FRANKFURT -- Volkswagen has not decided whether to close any plant to cut costs and boost earnings, Europe's biggest carmaker said on Monday, dismissing as speculation talk that its Brussels plant may close.
"There is no decision taken on closing any Volkswagen factory," a company spokeswoman said.
The Brussels plant is often cited as a potential candidate to shut down should Volkswagen reduce production capacity in Europe. One of VW's older plants, it employs 5,700 staff and makes the Volkswagen Golf and Lupo and Audi A3 models.
Volkswagen is phasing out almost all versions of its Lupo microcar and replacing it with the Brazilian-built Fox.

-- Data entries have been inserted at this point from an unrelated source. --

DFT results

DFT-r2SCAN gives Sc₂InO in Cmcm, No. 63 a phonon-limited resistivity at 300 K along the best direction in r2SCAN, with any correction for spin-orbit coupling of 28.24 μΩ cm.

DFT-r2SCAN gives Ni3InN in Pm-3m a phonon-limited resistivity at 300 K along the best direction in r2SCAN, with any correction for spin-orbit coupling of 25.55 μΩ cm.

DFT-r2SCAN gives Nd2Ni2Rh in Cmce a phonon-limited resistivity at 300 K along the best direction in r2SCAN, with any correction for spin-orbit coupling of 35.63 μΩ cm.

DFT-r2SCAN gives Ti3NbC4 in R-3m (spin-orbit: if heavy) a phonon-limited resistivity at 300 K along the best direction in r2SCAN, with any correction for spin-orbit coupling of 18.55 μΩ cm, a ratio of the highest to the lowest resistivity by direction in r2SCAN, with any correction for spin-orbit coupling of 1.19, a phonon-limited resistivity at 77 K by Ziman's formula in r2SCAN, with any correction for spin-orbit coupling of 1.29 μΩ cm, a rise of the phonon-limited resistivity with temperature at 300 K in r2SCAN, with any correction for spin-orbit coupling of 0.492 % per K, a Drude lifetime of the electrons at 300 K of 10.1 fs and a plasma energy in r2SCAN of 4.83 eV.

DFT-r2SCAN predicts that Nb₆MoRu in I4/mmm, No. 139 has a phonon-limited resistivity at 300 K along the best direction in r2SCAN, with any correction for spin-orbit coupling of 6.94 μΩ cm.

DFT-r2SCAN gives Ca₂InN in Cmcm, No. 63 a phonon-limited resistivity at 300 K along the best direction in r2SCAN, with any correction for spin-orbit coupling of 66.51 μΩ cm.

DFT-r2SCAN predicts that Ca2Rh2Al in C2/c (spin-orbit: if heavy) has a phonon-limited resistivity at 300 K along the best direction in r2SCAN, with any correction for spin-orbit coupling of 18.24 μΩ cm, a ratio of the highest to the lowest resistivity by direction in r2SCAN, with any correction for spin-orbit coupling of 1.39, a phonon-limited resistivity at 77 K by Ziman's formula in r2SCAN, with any correction for spin-orbit coupling of 3.92 μΩ cm, a rise of the phonon-limited resistivity with temperature at 300 K in r2SCAN, with any correction for spin-orbit coupling of 0.358 % per K, a Drude lifetime of the electrons at 300 K in r2SCAN, with any correction for spin-orbit coupling of 18.6 fs and a plasma energy in r2SCAN, with any correction for spin-orbit coupling of 3.44 eV.

DFT-r2SCAN gives Sc₃AlN in Pm-3m, No. 221 a phonon-limited resistivity at 300 K along the best direction in r2SCAN, with any correction for spin-orbit coupling of 22.53 μΩ cm.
Computed values

Task: estimate the r2SCAN result for the (100) surface of rock-salt NbC [Fm-3m] (remark: on (100), O next to Nb, H to C).
Answer: r2SCAN energy of H₂O fragments coadsorbed on neighboring sites -0.35 eV

Task: estimate the r2SCAN result for interstitial He in MnGeN2 [Pna21].
Answer: binding energy of a single interstitial He atom -1.73 eV, relaxation volume of one He interstitial 4.0 Å^3 and change in total magnetic moment of the cell on adding one He atom 0.00 Bohr magnetons

Q: What does r2SCAN give for Ag₃SbS₄ [Pmn2₁]?
A: The crystal density is 4.91 g/cm3, the ΔE vs. competing phases is 11 meV per atom and the E_coh per atom is 3.04 eV/atom.

Task: estimate the r2SCAN result for TiCu₃Al [Cmcm].
Answer: calculated energy band gap 0.00 eV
## ZnAg2SiSe4 in #7
r²SCAN results
net moment: 0.00 μB per atom

## AlPd6V in #123
PBEsol results
shear modulus: 89 GPa
Young's modulus: 233 GPa

## SrSiTeO6 in P312
r²SCAN results
lattice thermal conductivity along a at 300 K by the Boltzmann equation in r2SCAN: 12.84 W/(m K)
lattice thermal conductivity along b at 300 K by the Boltzmann equation in r2SCAN: 12.84 W/(m K)
lattice thermal conductivity along c at 300 K by the Boltzmann equation in r2SCAN: 6.29 W/(m K)
free path beyond which half of the heat is carried at 300 K by the Boltzmann equation in r2SCAN: 34.9 nm
mean lattice thermal conductivity with one isotope of each element at 300 K by the Boltzmann equation in r2SCAN: 10.79 W/(m K)
share of the heat-carrying phonons' scattering that is by four-phonon collisions at 300 K by the Boltzmann equation in r2SCAN: 5.2 %

## PbSn3O8 in P3221
r²SCAN results
electrons' distance to the next band at their edge: 1.34 eV
holes' least distance to the next band, among the states near their edge: 0.01 eV
hole mass in the lightest direction: 1.64 mₑ
distance from the holes' edge to the other spin's: 0.00 eV
holes' distance to the next band at their edge: 0.08 eV

## Ga3Fe2Ge in #227
r²SCAN results
net moment: 0.00 μB per atom

## HgCu2GeTe2Se2 in #5
HSE06 results
energy of formation: -0.29 eV per atom

## CdHgO2 in #12
r²SCAN results
density: 8.97 g/cm³
energy above competing phases: -16 meV/atom

## Ba2CuAs2O8 in #12
r²SCAN results
density: 4.56 g/cm³
energy above competing phases: 4 meV/atom
cohesive energy: 4.82 eV/atom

DFT results

- trigonal AgGaP2Se6 [P-31c], (0001) in-plane biaxial strain of +1%: r2SCANh computed lowest direct bandgap 1.543 eV [observed: unstrained AgGaP2Se6 (α, orthorhombic, Pbca): band gap = 2.6 eV]
- trigonal BaAg2C2O6 [P-3], lattice parameters set to PbAg2C2O6 values: rev-vdW-DF2 (remark: doubtful) hole eff. mass (directional harmonic avg.) 2.647 m_e
- KGe6 [Cmcm]: r2SCAN DOS near E_F (about ±0.4 eV) 0.292 states/eV per atom
- L21 CeAu2In: PBEsol (remark: doubtful) DOS near E_F (about ±0.2 eV) 1.764 states/eV per atom, Fermi-surface average of v_F 2.051 10⁵ m/s
- triclinic C16H11ClO [P1], +2.25% strain along [010], no Poisson relaxation: r2SCAN+rVV10 (remark: doubtful) conduction-band effective mass 5.91 m_e
- monoclinic C12H12S4 [C2/m], at 4.5 GPa: r2SCAN+D3(BJ) conduction-band effective mass 1.37 m_e
- orthorhombic Zr3NiGe2Si2 [Pmm2]: r2SCAN density 6.442 g/cc, nearest-neighbor distance averaged over all atoms 2.560 angstrom, unit-cell edge length a 3.810 angstrom, unit cell dimension b 7.065 angstrom, unit-cell edge length c 5.111 angstrom, mean distance between the Zr site and its first-shell neighbors 2.975 angstrom
- tetragonal UFe2Si2 [I4/mmm]: PET-OMat-S (machine-learned potential) enthalpy of formation -0.54 eV/atom
- rhombohedral GePTe3 [R-3]: MACE-MPA-0+D3(BJ) (machine-learned potential) enthalpy of formation 0.09 eV/atom
- tetragonal HfTaNb2Ni4Si8 [I4mm], ferromagnetic: HSE06 DOS near E_F (about ±0.4 eV) 0.230 states/eV per atom, spin polarization P close to the Fermi level -17.71 %, maximum atom-resolved spin moment 0.581 μB
- tetragonal BaCuTe2 [P4/nmm], (001) in-plane biaxial strain of -0.5%: r2SCAN unit-cell edge length a 4.885 angstrom, unit-cell edge length c 10.35 angstrom, density 6.136 g/cc, nearest-neighbor distance averaged over all atoms 2.832 angstrom, minimum first-shell coordination distance d_min of Cu 2.549 angstrom, longest Cu bond length in the first coordination shell 2.713 angstrom
- Ca4H6BrCl [C2/m], +1.5% uniaxial strain along [010]: MS0 computed lowest direct bandgap 2.717 eV
- orthorhombic Mo3Pt4Co [Cmm2], lattice parameters set to Mo3Ru4Co values: r2SCAN+rVV10 DOS near E_F (about ±0.2 eV) 0.837 states/eV per atom
- trigonal RuIrCo [P3m1], at 12 GPa: PBEsol unit-cell edge length a 2.636 angstrom, unit-cell edge length c 12.26 angstrom, density 15.86 g/cc, nearest-neighbor distance averaged over all atoms 2.522 angstrom, minimum first-shell coordination distance d_min of Ru 2.488 angstrom, longest Ru bond length in the first coordination shell 2.644 angstrom
- monoclinic Y2Sc2InN5 [C2/m]: SCAN+rVV10 (remark: doubtful) conduction-band effective mass 0.36 m_e
- RbNa2Bi [Fm-3m]: vdW-DF-cx (remark: doubtful: the gap is so narrow that the bands may be crossed or inverted) computed lowest direct bandgap 0.083 eV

Calculated properties

At the PET-OMAD-S (machine-learned potential) level, RhAg3Sn4 (P2/m) shows a lowest optical phonon frequency at Γ (imaginary shown as negative) of 36.83 cm-1.
At the PET-OMAD-S (machine-learned potential) level, a nanosheet of SnSe2 shows a lowest optical phonon frequency at Γ (imaginary shown as negative) of 109.4 cm-1.
According to MACE-MPA-0 (machine-learned potential), ScGa2AlO6 (R3) has a lowest optical phonon frequency at Γ (imaginary shown as negative) of 161.1 cm-1.
At the PBEsol level, hcp Cu (P63/mmc) (-0.8% biaxial strain in the (0001) plane) shows a lowest optical phonon frequency at Γ (imaginary shown as negative) of 109.1 cm-1.
According to r2SCAN, ScInN2 (R-3m) (-1.5% uniaxial strain along [0001]) has a lowest optical phonon frequency at Γ (imaginary shown as negative) of 144.1 cm-1.
According to PET-OMAD-S (machine-learned potential), PbSnC2 (P-4m2) has a lowest optical phonon frequency at Γ (imaginary shown as negative) of 103.8 cm-1.
At the PBE level, α-PbO2-type MgH2 (+1% (001) biaxial strain) shows a lowest optical phonon frequency at Γ (imaginary shown as negative) of 173.8 cm-1, an average electronic part of the relative permittivity of 4.010 and a long-wavelength refractive index n∞ averaged over polarisation directions of 2.003. In experiments on unstrained MgH2 (alpha, rutile type, P42/mnm), the refractive index is 1.95 (at 589.3 nm, in the basal plane, optical measurement).
At the PBE level, cubic BN (-1.6% (001) biaxial strain) shows a lowest optical phonon frequency at Γ (imaginary shown as negative) of 1050 cm-1 and an average electronic part of the relative permittivity of 4.584. As measured, unstrained BN (F-43m) has an electronic permittivity of 4.5.
At the PET-OMAD-S (machine-learned potential) level, layered hexagonal AlN (P = 10 GPa) shows a lowest optical phonon frequency at Γ (imaginary shown as negative) of 339.1 cm-1.
At the MACE-MPA-0+D3(BJ) (machine-learned potential) level, InGaSeTe (P-3m1) (-1% (0001) biaxial strain) shows a lowest optical phonon frequency at Γ (imaginary shown as negative) of 16.47 cm-1.
According to PBE+D3, InAlAsBi (Pmm2) has a lowest optical phonon frequency at Γ (imaginary shown as negative) of 38.10 cm-1.
According to MACE-MPA-0 (machine-learned potential), Co4SiGe3 (R3) has a lowest optical phonon frequency at Γ (imaginary shown as negative) of 139.3 cm-1.
According to PBEsol, a sheet of Cu2WS4 (+4% biaxial strain in its plane) has a lowest optical phonon frequency at Γ (imaginary shown as negative) of 94.18 cm-1.
At the MACE-MPA-0 (machine-learned potential) level, Cu2InScO4 (P2/m) shows a lowest optical phonon frequency at Γ (imaginary shown as negative) of 69.00 cm-1.
According to MACE-MPA-0 (machine-learned potential), In3GaPSb3 (Pmm2) ((001)-plane biaxial strain: +2.25%, cell clamped out of plane) has a lowest optical phonon frequency at Γ (imaginary shown as negative) of 43.61 cm-1.
According to MACE-MPA-0 (machine-learned potential), NaCu3OS (R3m) has a lowest optical phonon frequency at Γ (imaginary shown as negative) of 45.64 cm-1.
[LDA] SrAl2SiSn (space group P3m1): volume = 24.0 Å³/atom
[r2SCAN] tetragonal niobium digermanide (NbGe₂) (space group I4/mmm, no. 139): resistivity from phonons at 300 K (in the basal plane) = 11.19 μΩ cm, resistivity from phonons at 300 K (along c) = 15.74 μΩ cm, electron-phonon coupling constant λ = 0.300, electrons' mean free path at 300 K = 11.74 nm [lab value: NbGe2 (P6222): resistivity 54 μΩ cm (in the basal plane, 300 K, PPMS resistivity), resistivity 29 μΩ cm (along c, 300 K, PPMS resistivity); NbGe2 (P6422): electron–phonon coupling constant 0.51 (single crystal, by McMillan's formula, inverted McMillan equation)]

DFT results

TiCoNiGa (F$\bar{4}$3m) by r2SCAN -> ⟨V$_{Bader}$⟩(Ti) 9.4 Å3, ⟨V$_{Bader}$⟩(Co) 13.5 Å3, ⟨V$_{Bader}$⟩(Ni) 13.8 Å3, ⟨V$_{Bader}$⟩(Ga) 13.3 Å3
Ag2Au2Zn7 (Imm2) by r2SCAN -> ⟨V$_{Bader}$⟩(Ag) 17.6 Å3, ⟨V$_{Bader}$⟩(Au) 21.4 Å3, ⟨V$_{Bader}$⟩(Zn) 13.5 Å3
FeRhPt$_6$ (P4/mmm) by r2SCAN -> ⟨V$_{Bader}$⟩(Fe) 9.6 Å3, ⟨V$_{Bader}$⟩(Rh) 13.4 Å3, ⟨V$_{Bader}$⟩(Pt) 16.0 Å3
Ca$_2$Cu$_2$Au (C2/m) by r2SCAN -> ⟨V$_{Bader}$⟩(Ca) 15.0 Å3, ⟨V$_{Bader}$⟩(Cu) 24.4 Å3, ⟨V$_{Bader}$⟩(Au) 29.5 Å3
In$_2$Se$_3$ (R$\bar{3}$c) by r²SCAN+rVV10 -> ⟨V$_{Bader}$⟩(In) 17.4 Å3, ⟨V$_{Bader}$⟩(Se) 30.9 Å3
Cs$_3$CeY$_2$Se$_6$ (C2/m) by r²SCAN+rVV10 -> ⟨V$_{Bader}$⟩(Cs) 37.4 Å3, ⟨V$_{Bader}$⟩(Ce) 21.4 Å3, ⟨V$_{Bader}$⟩(Y) 15.6 Å3, ⟨V$_{Bader}$⟩(Se) 38.5 Å3
Y$_3$Pt$_4$Ge$_{13}$ (R3c) by r2SCAN -> ⟨V$_{Bader}$⟩(Y) 15.1 Å3, ⟨V$_{Bader}$⟩(Pt) 22.1 Å3, ⟨V$_{Bader}$⟩(Ge) 18.2 Å3
Hf$_2$RuIr (Cmcm) by r2SCAN -> ⟨V$_{Bader}$⟩(Hf) 12.8 Å3, ⟨V$_{Bader}$⟩(Ru) 20.2 Å3, ⟨V$_{Bader}$⟩(Ir) 24.1 Å3
AgCdAsTe$_3$ (Cc) by r²SCAN+rVV10 -> ⟨V$_{Bader}$⟩(Ag) 23.2 Å3, ⟨V$_{Bader}$⟩(Cd) 23.2 Å3, ⟨V$_{Bader}$⟩(As) 23.9 Å3, ⟨V$_{Bader}$⟩(Te) 35.4 Å3
RbLiCoO3 (Cmcm) by r²SCAN+U -> ⟨V$_{Bader}$⟩(Rb) 21.1 Å3, ⟨V$_{Bader}$⟩(Li) 3.3 Å3, ⟨V$_{Bader}$⟩(Co) 7.8 Å3, ⟨V$_{Bader}$⟩(O) 14.2 Å3
Y$_8$As$_3$Te$_4$Se (R$\bar{3}$m) by r²SCAN+rVV10 -> ⟨V$_{Bader}$⟩(Y) 16.4 Å3, ⟨V$_{Bader}$⟩(As) 33.8 Å3, ⟨V$_{Bader}$⟩(Te) 40.1 Å3, ⟨V$_{Bader}$⟩(Se) 32.3 Å3
Fe$_6$CoRh$_5$ (Immm) by r2SCAN -> ⟨V$_{Bader}$⟩(Fe) 10.4 Å3, ⟨V$_{Bader}$⟩(Co) 12.3 Å3, ⟨V$_{Bader}$⟩(Rh) 16.5 Å3
KNb3O8 (Cmcm) by r2SCAN -> ⟨V$_{Bader}$⟩(K) 20.9 Å3, ⟨V$_{Bader}$⟩(Nb) 9.7 Å3, ⟨V$_{Bader}$⟩(O) 16.0 Å3
MnCl$_2$ (P$\bar{3}$m1) by r²SCAN+U+rVV10 -> ⟨V$_{Bader}$⟩(Mn) 11.2 Å3, ⟨V$_{Bader}$⟩(Cl) 28.6 Å3
Na6TeO6 (R-3) by r2SCAN -> ⟨V$_{Bader}$⟩(Na) 8.8 Å3, ⟨V$_{Bader}$⟩(Te) 9.0 Å3, ⟨V$_{Bader}$⟩(O) 17.4 Å3
CuAu$_5$ (P$\bar{6}$2m) by r2SCAN -> ⟨V$_{Bader}$⟩(Cu) 11.7 Å3, ⟨V$_{Bader}$⟩(Au) 17.7 Å3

Calculated properties

NbWIr3Co3 (Amm2) was studied in HSE12s, where its density of states within about 0.4 eV of the Fermi level equals 0.322 states/eV per atom, its spin polarisation near the Fermi level equals 28.17 % and its largest spin moment on one atom equals 2.284 μB. ordered Sr3As1.5P0.5 (Cm) was studied in HSE06, where its calculated band gap equals 1.1 eV. The (1 0 0) face of Cd2ZnSeTe2 (Cmc2_1) (6.6 Å film) was studied in r2SCAN, where its calculated smallest direct gap equals 2.111 eV. Within r²SCAN+rVV10, C substituting for N (site 3 of 3) in PbN3Br (Pnma) (1 in 24) is found to have a substitution energy of 2.5 eV.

Calculated properties

Si(100)-(2×1):H surface (initially one H per dimer atom) with HF added at a coverage of 2.5 nm⁻², recoil ejection of SiF3 from the surface, kick along the outward normal to the group SiF3 as a whole, which has 1 Si-Si bond to the surface and whose Si lies 0.93 Å below the highest atom, 1.18 nm² cell at 0 K, one trajectory after a recoil of 4.07 eV
functional: r2SCAN molecular dynamics
vertical displacement of SiF₃ at 17.8 fs: 0.53 Å
vertical displacement of SiF₃ at 37.3 fs: 1.03 Å
vertical displacement of SiF₃ at 59.8 fs: 1.51 Å
vertical displacement of SiF₃ at 91.3 fs: 2.01 Å
vertical displacement of SiF₃ at 140.8 fs: 2.51 Å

Closing the Brussels plant would be another blow for Belgium's carmaking industry after France's Renault shut a plant in 1997 and Ford cut jobs there in 2003.
In his first media interview since taking over as Volkswagen brand chief this year, Wolfgang Bernhard declined to rule out closing plants as a way to save money.
In remarks published by magazine Der Spiegel on Saturday, he said he would outline his restructuring plan for the loss-making VW Brand Group to the supervisory board by year's end.
Volkswagen could build at least 6 million cars annually but last year the group delivered only 5.08 million to customers. The group employed 342,502 staff at the end of 2004.
To combat the "massive problems" at the VW brand, Bernhard said he aims to boost its results by 7 billion euros ($8.40 billion) by the end of 2008, mainly through cost cuts.
Volkswagen has German car and parts plants in Wolfsburg, Hanover, Brunswick, Kassel, Emden, Salzgitter, Chemnitz, Dresden, Mosel. Luxury division Audi has its production facilities in Ingolstadt and Neckarsulm.
Volkswagen and its units have European car and parts plants in Brussels; Sarajevo; Crewe in Britain; Sant' Agata Bolognese in Italy; Poznan and Polkowice in Poland; Setubal, Portugal; Barcelona, Martorell, Prat, and Pamplona in Spain; the Slovak cities of Bratislava and Martin; Kvasiny, Mlada Boleslav and Vrchlabi in the Czech Republic; and Gyoer in Hungary.
It also has seven production plants in South America, one in Mexico, one in South Africa and two in China.
Altogether, the Volkswagen group operates 47 plants in 18 countries around the world, building more than 21,500 vehicles every day.